Account customizations are keyed by directory name under the repo root. The account_customizations_name = "pci-workload" in the request maps to aft-account-customizations/pci-workload/. An account gets exactly one named set, so model your tiers (sandbox, standard-workload, pci-workload) as directories:

aft-account-customizations/
  pci-workload/
    terraform/
      vpc.tf
      config-rules.tf
    api_helpers/
      pre-api-helpers.sh
      post-api-helpers.sh

Layering rule: keep org-wide invariants (encryption defaults, password policy, mandatory tags) in global, and tier-specific posture (network topology, Config conformance packs, stricter SCABs) in account customizations. Resist the urge to branch global on account tags — that’s what the named layer is for.

Step 5 — Provisioning customizations and pre/post-API hooks

There are two distinct hook surfaces, and people conflate them.

Account provisioning customizations run inside the Step Functions vend flow, before the account is fully handed off. They’re an aws-ia/.../identify_targets-style state-machine pass-through: you supply a Python/Lambda step name and AFT invokes it during provisioning. Use this for things that must exist before any customization Terraform runs — e.g., registering the account with an IPAM pool or seeding a delegated-admin association.

######

List every file shown in the directory tree for aft-account-customizations/ in the text on account customizations, leaving out the directories.

== Dataset excerpt ==
######

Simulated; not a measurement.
{"formula": "TmAu2", "space_group": "I4/mmm", "property": "relaxed structure and ground state", "method": {"name": "PBE", "program": "VASP 6.6.1", "in_general": "The crystal is relaxed with density functional theory in VASP, a plane-wave PAW code, using PBE, a GGA functional, with spin. DFT starts from a learned potential's guess (PET-MAD or PET-OMat) where that lies near the starting structure, and from the starting structure too where the guess goes far. A few collinear magnetic orders are tried wherever a moment survives, and the relaxation keeps the starting symmetry unless such an order lowers it. All this is at 0 K, for perfectly ordered crystals, without zero-point energy, spin–orbit coupling, a Hubbard U or long-range dispersion forces. VASP gives the energies, forces and stresses, and our own optimiser moves the atoms and the cell, with the stress corrected for the finite cutoff.", "caveats": ["Holding 4f in the core can leave false steps in formation energy against La and Lu, which keep it in the valence. We haven't measured them in PBE. A frozen 4f shell overstates the lanthanides' contraction. In our r²SCAN tests against measured cells, insulators' volumes were typically 2% too large with Pr or Nd and 1 to 2% too small with Dy to Tm, against 0.5% too large with Y, La or Lu.", "Our PAW files hold the 4f electrons of Tm in the core, as those of a trivalent ion, so its 4f moments and levels are left out unless a method treats that shell by name."]}, "notes": ["Tm is calculated as trivalent, with its 4f electrons held in the core, so their moment and levels are left out.", "Holding 4f in the core can leave false steps in formation energy against La and Lu, which keep it in the valence. We haven't measured them in PBE. A frozen 4f shell overstates the lanthanides' contraction. In our r²SCAN tests against measured cells, insulators' volumes were typically 2% too large with Pr or Nd and 1 to 2% too small with Dy to Tm, against 0.5% too large with Y, La or Lu."], "values": {"volume_Å3_per_atom": 20.54, "density_g_per_cm3": 15.17, "formation_energy_eV_per_atom": -0.898, "band_gap_eV": 0.0, "magnetic_order_without_4f_moments": "none"}, "structure": {"cell": {"a": 3.702, "c": 8.994}, "sites": [["Tm", "2a", 0, 0, 0], ["Au", "4e", 0, 0, 0.3357]], "relaxed_in": "PBE", "starting_structure": "a measured one from the Crystallography Open Database", "before_relaxation": {"space_group": "I4/mmm", "cell": {"a": 3.644, "c": 8.896}, "sites": [["Tm", "2a", 0, 0, 0], ["Au", "4e", 0, 0, 0.333]]}}, "measured": ["Measured at an unlisted temperature: a = 3.644 Å and c = 8.896 Å (Atoji, The Journal of Chemical Physics, 1970; COD 1510472). The relaxed volume is 4.3% larger. In the measured cell, the relaxed fractional coordinates put every atom within 0.03 Å of its measured place."], "notes_on_the_results": {"notes": ["Relaxed TmAu₂: space group I4/mmm, 3 atoms in the primitive cell, 20.54 Å³ per atom, 15.17 g/cm³", "Neighbours: Tm has 10 Au (8 at 3.01 and 2 at 3.02 Å). Au has 5 Au (1 at 2.95 and 4 at 3.04 Å) and 5 Tm (4 at 3.01 and 1 at 3.02 Å). The shortest Tm–Tm distance is 3.70 Å.", "Formation energy: −0.898 eV per atom, from hcp Tm (space group P6_3/mmc) and fcc Au (space group Fm-3m).", "Magnetism: no moments. No lower state came from starting with parallel spins. Tm's 4f moment is left out, since its 4f electrons are held in the core.", "Band gap (PBE): none, so it is a metal. The density of states at the Fermi level, averaged over about 0.1 eV, is 0.34 per eV per atom."]}, "run_times": {"this_calculation": ["VASP, PBE single point, 3 runs (3 atoms, light settings): from 9 s (400 k-points) to 19 s (400 k-points, spin-polarised) on 16 vCPUs (Intel Xeon), summing to 40 s.", "The learned potential PET-OMat, finite-difference Hessian to precondition DFT's relaxation, 2 runs (3 atoms): 7 s each on 4 vCPUs (AMD EPYC).", "VASP, PBE relaxation, 2 runs (3 atoms, 2 steps): 30 s (400 k-points) and 50 s (1,728 k-points) on 16 vCPUs.", "VASP, PBE single point with band energies (3 atoms, 864 k-points, bands at 153 k-points): 29 s on 16 vCPUs (AMD EPYC).", "Together these used 41 vCPU-minutes."]}}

######

== The answer ==
- vpc.tf
- config-rules.tf
- pre-api-helpers.sh
- post-api-helpers.sh